──────── SELECTED EXCERPT

Image taken from this datasheet.
Image courtesy of Digi-Key.
All you need in addition to the solar cell and the charge pump is capacitance: an input capacitor, a capacitor for the charge-pump circuitry, and an output capacitor. It’s good to know that you can convert sunlight into a regulated 3.3 V supply with only one solar cell, one miniscule six-pin IC, and three capacitors. What’s even better is that all three capacitors can be the same value; this makes ordering the parts and assembling the board a little bit simpler.
The following schematic excerpt shows my design for a solar-powered 3.3 V power supply. I included four output capacitors; this enables me to add and remove caps as a way to experiment with the effects of higher or lower output capacitance. As mentioned above, though, only one output capacitor (minimum 2 µF) is required.
As you can see, it’s difficult to compete with the simplicity of this approach. The BOM has three line items, and the interconnections are very straightforward. All the capacitors can be surface-mount ceramic types; I recommend X7R. The hardest part is installing the LTC3204, which is not only tiny but also a no-leads package with a thermal pad. With the help of my hot-air gun and some low-temperature bismuth-based solder paste, I was able to get it done without too much difficulty.
Before I say any other positive things about this design, let’s review the negatives:
- It doesn’t have a supercapacitor or a battery; in other words, it has no means of long-term energy storage. This is a “works when the sun is shining” device.

────────────────

▶ TASKS TO CARRY OUT:
[1] In one or two sentences, please explain why the design in the solar power supply text includes four output capacitors when only one is required.
[2] Answer these questions from the solar power supply text.
(a) Which three capacitors are needed in addition to the solar cell and the charge pump?
(b) What did the writer use to install the LTC3204?
(c) What drawback of the design is listed under "the negatives"?

──────── RECORDS SUPPLIED

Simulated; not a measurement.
{"formula": "In6WO12", "space_group": "R-3", "property": "point defect", "of": {"defect": "Cl on O's site", "site": ["O", "18f", 0.0167, 0.1766, 0.8813]}, "method": {"name": "HSE06 supercell at one k-point, with the atoms relaxed from where r²SCAN left them after a search in PBEsol, and corrected for its size, with r²SCAN's changes of energy in a larger supercell of 152 atoms", "program": "VASP 6.6.1, with our DFT code for the band gap and the permittivities, and pydefect 0.10.1 for the correction", "known_error": "Twenty donors' levels were 0.13 eV from measured ones on average, but the eight deeper than 0.1 eV were 0.3 off and the worst 1.2; those tests had no larger supercell and no relaxation in the hybrid."}, "notes": ["Only the nearest neighbours are listed, so longer bonds may be left out. An element's sites are numbered in the order in which the structure lists them.", "In such a compound of W, HSE06's gap may be too wide as well as too narrow, and the levels' depths err with it.", "The remaining notes are on the crystal's structure and ground state.", "The gap in r²SCAN is typically 20 to 30% too narrow, by our tests."], "caution": "Some of these results are doubtful; see the notes after them.", "values": {"host_band_gap_eV": 3.76, "stable_charges": [1, 0], "further_charges_may_be_stable": true, "transition_levels": [{"charges": "+1/0", "above_valence_band_eV": 3.69, "below_conduction_band_eV": 0.07}]}, "structure": {"cell": {"a": 9.517, "c": 8.951}, "sites": [["In", "18f", 0.0331, 0.2492, 0.6442], ["W", "3a", 0, 0, 0], ["O", "18f", 0.0167, 0.1766, 0.8813], ["O", "18f", 0.0193, 0.2186, 0.3945]], "relaxed_in": "r²SCAN", "starting_structure": "a measured one from the Crystallography Open Database"}, "ground_state": {"method": "r²SCAN", "program": "our DFT code", "energy_above_hull_meV_per_atom": 7, "magnetic_order": "none"}, "notes_on_the_results": {"notes": ["Charges from +1 to −1 were calculated, in a supercell of 76 atoms whose images lie 9.5 Å apart. There, at one mean-value k-point, away from Γ, VASP relaxed 26 defect structures with PBEsol, and then, with r²SCAN, the best at each charge that the defect held. A relaxation stops, often at its first step in the second functional, once it is predicted to gain under 4 meV more in the first or 8 meV in the second, and that gain is counted. One that runs out of steps may have up to 50 meV left. The size correction (after Kumagai and Oba) uses a static permittivity of 18 to 45 by axis. Each of two sites of O had its own search through the charges. The numbers here are for the site O1, on which the defect costs least in r²SCAN, to within 0.05 eV, at a charge of 0.", "VASP then relaxed the perfect cell and two of the defect's structures in HSE06, on the same lattice. The perfect cell's atoms moved by up to 0.02 Å, which gained 0.05 eV, and the defect's structures were given the same moves beforehand. The valence-band top is the perfect cell's highest level, moved by r²SCAN's step from its k-point to the true top. The gap of 3.76 eV is HSE06's by our DFT code on r²SCAN's structure, plus the 0.06 eV by which relaxing widened it at the cell's k-point. These values leave out spin–orbit coupling, which hardly changes the ground state's gap.", "With r²SCAN, VASP also relaxed the states that are stable or nearly so in a larger supercell, of 152 atoms whose images lie 12.5 Å apart, and corrected them likewise. That changed their energies by −0.01 eV at +1 and −0.03 eV at 0. HSE06 wasn't run in that cell, and its energies at those charges are given the same changes.", "As the Fermi level rises through the gap, the defect's charge goes from +1 to 0. (+1/0) lies 3.69 eV above the valence-band top and 0.07 eV below the conduction-band bottom. No negative state was found to be stable in the gap (but no starting structure put a second electron into the first one's distortion).", "Counting from the valence-band top, the study from r²SCAN's energies, in HSE06's gap of 3.70 eV on r²SCAN's structure, has (+1/0) at 3.51 eV. That study's energy at a charge of 0 isn't plain r²SCAN's, whose self-interaction tends to spread a carrier. The trapped electron's energy is taken from its orbital, as calculated in the same structure without that carrier.", "At a charge of +1, it has 3 In at 2.45 to 2.72 Å, 1 W at 2.47 Å and 8 O at 2.74 to 2.98 Å, where O had 1 W at 1.92 Å, 3 In at 2.22 to 2.84 Å and 8 O at 2.66 to 3.08 Å, and lies 0.3 Å off the site. At a charge of 0, with one unpaired electron and 80% of the atoms' spin on one W, it has 1 W at 2.41 Å, 3 In at 2.45 to 2.72 Å and 6 O at 2.73 to 2.93 Å, where O had 1 W at 1.92 Å, 3 In at 2.22 to 2.84 Å and 6 O at 2.66 to 3.08 Å, and lies 0.3 Å off the site.", "The defect's own relaxation in HSE06 gained 0.02 eV at +1 and 0.03 eV at 0.", "At a charge of −1 the extra electrons spread widely from each of the search's usual starting structures that settled in PBEsol, whose conduction band lies too low. So four distorted starting structures were relaxed again at a k-point where that band lies 0.07 eV higher. None gave a settled structure with those electrons localised in the gap. A DX centre isn't ruled out.", "The levels on the other site are only for information, and are from r²SCAN's energies in the first supercell, counted from HSE06's valence-band top. On O2 it costs 0.50 eV more in mid-gap, and has (+1/0) at 3.53 eV."]}, "run_times": {"this_property": ["Our DFT code, r²SCAN single point (19 atoms, 54 k-points): 5 s on 4 vCPUs (Intel Xeon 6975P-C).", "Our DFT code, HSE06 single point with band energies (19 atoms, 54 k-points, bands at 2 k-points): 58 s on 16 vCPUs (AMD EPYC).", "Our DFT code, r²SCAN single point with band energies (19 atoms, 100 k-points, bands at 4 k-points): 14 s on 4 vCPUs (Intel Xeon Platinum 8488C).", "Our DFT code, r²SCAN DFPT Γ-point phonons, permittivity and Born charges with their ground state (19 atoms, 81 k-points, further k-points of its own for the field's response): 52 s on 16 vCPUs (AMD EPYC).", "pydefect, finite-size charge corrections, 42 runs: 2 to 4 s each on 4 vCPUs, summing to 1.8 min.", "Its runs, timed or not, include those on the perfect crystal, and the semilocal search for the defect's structures."]}}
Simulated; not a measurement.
{"formula": "MgCdTe2", "space_group": "P3m1", "property": "relaxed structure and formation energy", "method": {"name": "r²SCAN+rVV10", "program": "dft", "known_error": "On compounds with a large volume per atom in our tests, it missed measured formation enthalpies by 0.06 eV per atom and volumes by 1.7% on average. Its competing phases and elements may have used one too. Put on one zero, their energies agreed within 0.13 meV per atom in nine of ten, but about one magnetic run in fifty ended in another state."}, "notes": ["A learned potential took the relaxation's first steps, and DFT finished it. No distortion of lower symmetry was looked for, except any that an order of spins or orbitals brings, so the crystal may be unstable against one.", "The values with spin–orbit coupling rest on a further run, with no atom moved. All the others leave it out.", "The hull is built from a list of measured and predicted phases of these elements, in the same method. Most of those were relaxed by a learned potential and then loosely by DFT, which in a few left the potential's cell as it was.", "A label such as Te1 counts that element's sites, in the structure's order.", "The formation energy is relative to hcp Mg, hcp Cd and trigonal Te.", "The gap in r²SCAN+rVV10 is typically 20 to 30% too narrow, by our tests.", "With spin–orbit coupling a gap in r²SCAN+rVV10 is usually too narrow, so it needn't be nearer the real one than the gap without."], "values": {"formation_energy_eV_per_atom": -0.769, "energy_above_hull_meV_per_atom": 4, "cohesive_energy_eV_per_atom": 2.81, "band_gap_eV": 1.85, "gap_is_direct": true, "least_direct_gap_eV": 1.85, "density_g_per_cm3": 4.78, "volume_Å3_per_atom": 34.04, "magnetic_order": "none", "formation_energy_with_spin_orbit_eV_per_atom": -0.761, "band_gap_with_spin_orbit_eV": 1.6, "least_direct_gap_with_spin_orbit_eV": 1.6, "dimensions_of_bonding": 3, "is_polar": true, "nearest_neighbours_Å": {"Mg–Te": 2.79, "Cd–Te": 2.82}, "neighbours": {"Mg": "4 Te at 2.79 Å [MgTe₄ tetrahedron]", "Cd": "4 Te (3 at 2.82 and 1 at 2.83 Å) [CdTe₄ tetrahedron]", "Te1": "1 Mg at 2.79 Å and 3 Cd at 2.82 Å", "Te2": "3 Mg at 2.79 Å and 1 Cd at 2.83 Å"}, "lowest_mixture_of_other_formulas": [{"formula": "CdTe", "space_group": "F-43m", "share_of_atoms": 0.5, "formation_energy_eV_per_atom": -0.517, "structure_is_from": "the Materials Project"}, {"formula": "MgTe", "space_group": "P6_3mc", "share_of_atoms": 0.5, "formation_energy_eV_per_atom": -1.029, "structure_is_from": "the Materials Project"}], "energy_above_that_mixture_meV_per_atom": 4}, "structure": {"cell": {"a": 4.584, "c": 7.483}, "sites": [["Mg", "1a", 0, 0, 0], ["Cd", "1b", "1/3", "2/3", 0.4951], ["Te", "1a", 0, 0, 0.6266], ["Te", "1b", "1/3", "2/3", 0.1175]], "relaxed_in": "r²SCAN+rVV10", "before_relaxation": {"source": "a calculated one from the Alexandria database", "space_group": "P3m1", "cell": {"a": 4.641, "c": 7.577}, "sites": [["Mg", "1a", 0, 0, 0], ["Cd", "1b", "1/3", "2/3", 0.4951], ["Te", "1a", 0, 0, 0.6268], ["Te", "1b", "1/3", "2/3", 0.1168]]}}, "notes_on_the_results": {"notes": ["Through its 4 Te, Mg shares corners with 6 Mg (Mg–Te–Mg 111°) and 6 Cd. Through its 4 Te, Cd shares corners with 6 Mg and 6 Cd (Cd–Te–Cd 109°).", "Another structure of this formula, one from the Materials Project in space group R3m, lies 1 meV per atom below the crystal, which counts as a tie, and has nearly the same volume.", "No moments survive from a start with parallel spins.", "The band gap is direct, at Γ."]}, "run_times": {"relaxation_and_ground_state": ["The learned potential PET-MAD, first guess at the structure, which DFT may not use (4 atoms): 10 s on 4 vCPUs (AMD EPYC).", "r²SCAN+rVV10 single point, 3 runs (4 atoms): from 4 s (75 k-points) to 12 s (320 k-points) on 4 vCPUs (AMD EPYC), summing to 25 s.", "r²SCAN+rVV10 relaxation (4 atoms, 75 k-points, 5 steps): 9 s on 4 vCPUs (AMD EPYC).", "r²SCAN+rVV10 single point with band energies, 2 runs (4 atoms, 75 k-points): 6 s (bands at 68 k-points) and 8 s (bands at 7 k-points) on 4 vCPUs (AMD EPYC).", "r²SCAN+rVV10+SOC single point with band energies (4 atoms, 75 k-points, bands at 8 k-points): 15 s on 4 vCPUs (AMD EPYC).", "r²SCAN+rVV10+SOC single point with band energies (4 atoms, 75 k-points, with a search for the band edges over many further k-points): 7 s on 16 vCPUs (AMD EPYC).", "Together these used 6.7 vCPU-minutes."]}}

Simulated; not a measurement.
{"formula": "NpOCl2", "space_group": "Immm", "property": "magnetic ground state among collinear orders", "method": {"name": "r²SCAN+rVV10", "program": "dft", "known_error": "On compounds of Ce, Yb and the actinides in our tests, it told rightly whether a magnet has a net moment or is an antiferromagnet in 29 of 41, and gave moments to 30 of 43 that have no magnetic order."}, "notes": ["The moments are spins alone, and a site's is that within a sphere whose radius is about 0.4 of its atom's shortest bond.", "The values with spin–orbit coupling rest on a further run, with no atom moved and the spins started along c. All the others leave it out. A small change in an actinide's spin doesn't show that the coupling matters little.", "A partly filled 5f shell has several states in r²SCAN, and a calculation can end in one that is up to 0.1 eV per atom above the lowest, with another gap and another ranking of the magnetic orders. An order of the 5f electrons can distort a crystal far more here than it really does: in our tests it strained a cubic one by 3.5%.", "The moments on neptunium are the spins alone, without the orbital moment, which opposes the spin and is usually as large or larger. The real moments on neptunium, and their order, may be quite different, or they may vanish.", "r²SCAN puts the filled 5f levels of neptunium too high and the empty ones too low, so the real gap may be much wider than r²SCAN's, as it was by 1.5 to 2 eV in our tests of three dioxides.", "With spin–orbit coupling a gap in r²SCAN+rVV10 is usually too narrow, so it needn't be nearer the real one than the gap without."], "caution": "Some of these results are doubtful; see the notes after them.", "values": {"magnetic_order": "antiferromagnetic", "kind_of_order_is_decided_in_this_method": false, "net_moment_μB_per_formula_unit": 0.0, "site_moments_μB": {"Np": [2.47, -2.47]}, "with_spin_orbit": {"sizes_of_spin_moments_μB": {"Np": 2.32}}, "without_it_on_the_same_k_points": {"sizes_of_spin_moments_μB": {"Np": 2.47}}, "list_of_orders_from_another_structure_or_filling": [{"order": "the ground state's order (spins opposed in all of the Np–Np pairs at 4.11 Å, none at 4.26 Å and half at 6.18 Å)", "energy_meV_per_magnetic_atom": -306}, {"order": "spins opposed in all of the Np–Np pairs at 4.11 Å, all at 4.26 Å and half at 6.18 Å", "energy_meV_per_magnetic_atom": -207}, {"order": "parallel spins", "energy_meV_per_magnetic_atom": 0}, {"order": "spins opposed in none of the Np–Np pairs at 4.11 Å, none at 4.26 Å and all at 6.18 Å", "energy_meV_per_magnetic_atom": 0.3}]}, "structure": {"cell": {"a": 4.12, "b": 4.237, "c": 10.906}, "sites": [["Np", "2a", 0, 0, 0], ["O", "2b", 0, 0.5, 0.5], ["Cl", "4j", 0.5, 0, 0.3408]], "relaxed_in": "r²SCAN+rVV10", "starting_structure": "a calculated one from the Open Quantum Materials Database"}, "ground_state": {"method": "r²SCAN+rVV10", "program": "dft", "energy_above_hull_meV_per_atom": 70}, "notes_on_the_results": {"notes": ["By their coarse meshes of k-points, the list's energies can be several meV off.", "The runs in the list of orders had another structure, spin state or filling of the orbitals than the ground state, so their energies don't measure the coupling of its spins.", "The crystal's relaxation began in space group C2/m with 4 atoms in the primitive cell, and ended within 0.03 Å of the higher symmetry of space group Immm.", "The crystal lies 70 meV per atom above another structure of this formula, one built by analogy with a form of PaOCl₂, in space group Pbam.", "Spins are opposed in all of the Np–Np pairs at 4.12 Å and in none at 4.24 Å. The spins form alternating (101) layers, 3.9 Å apart. The pairs that O bridges at over 140° are Np–O–Np at 4.12 Å (180°), all opposed.", "This is the lowest state found from ten collinear starts. The list's distances and energies, per Np, are from rougher runs with fewer k-points, on the structure relaxed from parallel spins. With the two compared states relaxed and with the full k-points, this state lies 307 meV per Np below parallel spins. The list leaves out further states, from +37 up.", "Its orders lie further apart than couplings of spins could put them, mostly by their fillings of the 5f orbitals, so the order is in doubt."]}}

────────────────

▶ LIST OF ANSWERS:
[1] Having four lets the writer add and remove capacitors to experiment with the effects of higher or lower output capacitance.

[2]
(a) An input capacitor, a capacitor for the charge-pump circuitry, and an output capacitor.
(b) A hot-air gun and low-temperature bismuth-based solder paste.
(c) It has no supercapacitor or battery, so it has no means of long-term energy storage.